Here’s Jesse Jackson’s Plan for Diversity in Silicon Valley
Jesse Jackson is the first to admit he is not technologically inclined. “I have a rotary dial phone,” he tells me. But if you don’t need a weatherman to know which way the wind blows, you also don’t need an iPhone to understand the dismal state of diversity in the tech industry. He has charts and graphs. They aren’t pretty. "This is not reflective of our capacity,” Jackson said by phone ahead of a conference on diversity in tech. “That’s not a talent deficit. That’s an imagination deficit. It does not reflect the marketplace.” Not surprisingly, Jackson has a definite point-by-point plan, and describes it so efficiently, it’s like a verbal infographic.

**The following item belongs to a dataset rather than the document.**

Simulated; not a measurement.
{"formula": "Ag5NiCl12", "space_group": "C2/m", "property": "electric field gradients and quadrupole couplings", "method": {"name": "r²SCAN+U+rVV10 (U = 2.4 eV on Ni)", "program": "our DFT code", "known_error": "In our tests on 74 crystals, none a known magnet or with a U, 83 quadrupole couplings lay typically 10% from the measured ones, but small ones can be far off, and in four salts with nearly degenerate d orbitals Fe's Mössbauer splittings were mostly 1.6 to 3 times too large."}, "notes": ["The gradients are for atoms at rest. Vzz is the tensor's principal value of largest size. A coupling is the size of eQVzz/h, for the isotope's tabulated quadrupole moment Q (Stone, IAEA, INDC(NDS)-0833, 2021). A site's number counts its element's sites in the structure's order.", "The gradient at Ni is less sure than the known error says. In our repeats of gradients over 0.3 × 10²¹ V/m² that passed our other checks, our DFT code's and VASP's sizes differed by over a quarter at 17 of 48 sites of Ni and 12 of 44 of Ir, against 4% of all others.", "The gradients are those of the magnetic state, whose order, uneven filling of the orbitals or slight distortion can give a site a gradient or an asymmetry that the structure's symmetry forbids. Where it makes a site's atoms differ, the largest is given. An NQR line leaves out the hyperfine field of that order, which would split it.", "The remaining notes are on the crystal's structure and ground state.", "r²SCAN+U+rVV10 can choose the wrong magnetic order, or give one to a crystal that really has none."], "caution": "The crystal's structure or ground state is in some doubt; see the notes after the results.", "structure": {"cell": {"a": 6.272, "b": 11.504, "c": 11.571, "beta": 101.67}, "sites": [["Ag", "2a", 0, 0, 0], ["Ag", "4g", 0, 0.3331, 0], ["Ag", "4h", 0, 0.1598, 0.5], ["Ni", "2d", 0, 0.5, 0.5], ["Cl", "4i", 0.2485, 0, 0.6278], ["Cl", "4i", 0.3548, 0, 0.1283], ["Cl", "8j", 0.1447, 0.1673, 0.8706], ["Cl", "8j", 0.2175, 0.348, 0.6169]], "relaxed_in": "r²SCAN+U+rVV10 (U = 2.4 eV on Ni)", "starting_structure": "a calculated one from the Alexandria database"}, "values": {"sites": {"Ag1": {"Vzz_1e21_V_per_m2": 9.45, "asymmetry": 0.0}, "Ag2": {"Vzz_1e21_V_per_m2": 10.4, "asymmetry": 0.0}, "Ag3": {"Vzz_1e21_V_per_m2": 10.1, "asymmetry": 0.06}, "Ni": {"Vzz_1e21_V_per_m2": -3.34, "asymmetry": 0.01, "isotope": "61Ni", "quadrupole_coupling_size_MHz": 13.1, "highest_NQR_line_MHz": 6.55}, "Cl1": {"Vzz_1e21_V_per_m2": 1.43, "asymmetry": 0.73, "Vzz_axis": "along a", "isotope": "35Cl", "quadrupole_coupling_size_MHz": 2.82, "highest_NQR_line_MHz": 1.53}, "Cl2": {"Vzz_1e21_V_per_m2": 10.0, "asymmetry": 0.11, "Vzz_axis": "towards a neighbouring Ag", "isotope": "35Cl", "quadrupole_coupling_size_MHz": 19.8, "highest_NQR_line_MHz": 9.91}, "Cl3": {"Vzz_1e21_V_per_m2": 9.88, "asymmetry": 0.09, "Vzz_axis": "towards a neighbouring Ag", "isotope": "35Cl", "quadrupole_coupling_size_MHz": 19.5, "highest_NQR_line_MHz": 9.77}, "Cl4": {"Vzz_1e21_V_per_m2": 9.93, "asymmetry": 0.57, "Vzz_axis": "towards a neighbouring Ag", "isotope": "35Cl", "quadrupole_coupling_size_MHz": 19.6, "highest_NQR_line_MHz": 10.3}}}, "ground_state": {"method": "r²SCAN+U+rVV10", "program": "our DFT code", "energy_above_hull_meV_per_atom": 39, "magnetic_order": "ferrimagnetic"}, "notes_on_the_results": {"notes": ["By Löwdin's projections, Cl2's p orbital along the axis of Vzz holds 1.70 electrons, and the two across it 1.87 each on average; Cl3's p orbital along the axis of Vzz holds 1.70 electrons, and the two across it 1.87 each on average; Cl4's p orbital along the axis of Vzz holds 1.71 electrons, and the two across it 1.87 each on average. These counts move charge from anions to cations, so they compare only between sites with like neighbours, and to about 0.03 electron. In our tests an imbalance of under 0.2 electron followed the gradient poorly.", "The remaining notes are on the crystal's structure and ground state.", "The electrons with a U may settle in several states, and this is the lowest that a search found in this cell.", "The crystal has moments on Ag, which has no U, and in our tests on such compounds so narrow a gap in r²SCAN+U+rVV10 was typically a seventh of HSE06's."]}, "run_times": {"this_property": ["Our DFT code, r²SCAN+U+rVV10 single point with electric field gradients (18 atoms, 256 k-points, spin-polarised): 3.0 min on 16 vCPUs (Intel Xeon).", "Our DFT code, r²SCAN+U+rVV10 single point (18 atoms, 256 k-points, spin-polarised): 2.4 min on 16 vCPUs (Intel Xeon).", "Together these used 87 vCPU-minutes."]}}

First of all, he wants to know, why are they not recruiting at colleges beyond Stanford and USC? “At the tech levels, black colleges have been most proficient at training youth in these sciences, but [those students] are not recruited. Part of what we’ve worked out with Intel is to create a pipeline [between] Silicon Valley and black college campuses.” In addition to engineering jobs, Jackson pointed to numbers regarding support jobs at tech companies, which also lag behind national averages. “Overwhelmingly, there are non-tech jobs -- secretaries, advertising and marketing, legal work, accounting work -- we are fully capable of fulfilling. There’s been no plan for inclusion at non-tech levels.” And then there are corporate campuses. Why not build them in areas like Detroit (MI) that could use the boost and have underemployed populations? “Given what’s happening in Baltimore, it’s a great opportunity not just to rebuild a CVS but to build a tech center. We represent talent, location and growth.” Diversity is a trendy topic and, so far, the response from the Silicon Valley luminaries who attended the conference seems genuine -- the exclusion not a result of resistance, but of ignorance. “They were like one-eyed quarterbacks that can’t see half the field,” Jackson said of tech companies. “Silicon Valley has been looking eastward, [to the Far East -- Asia and India], not westward [America]. It was just a failure of imagination.”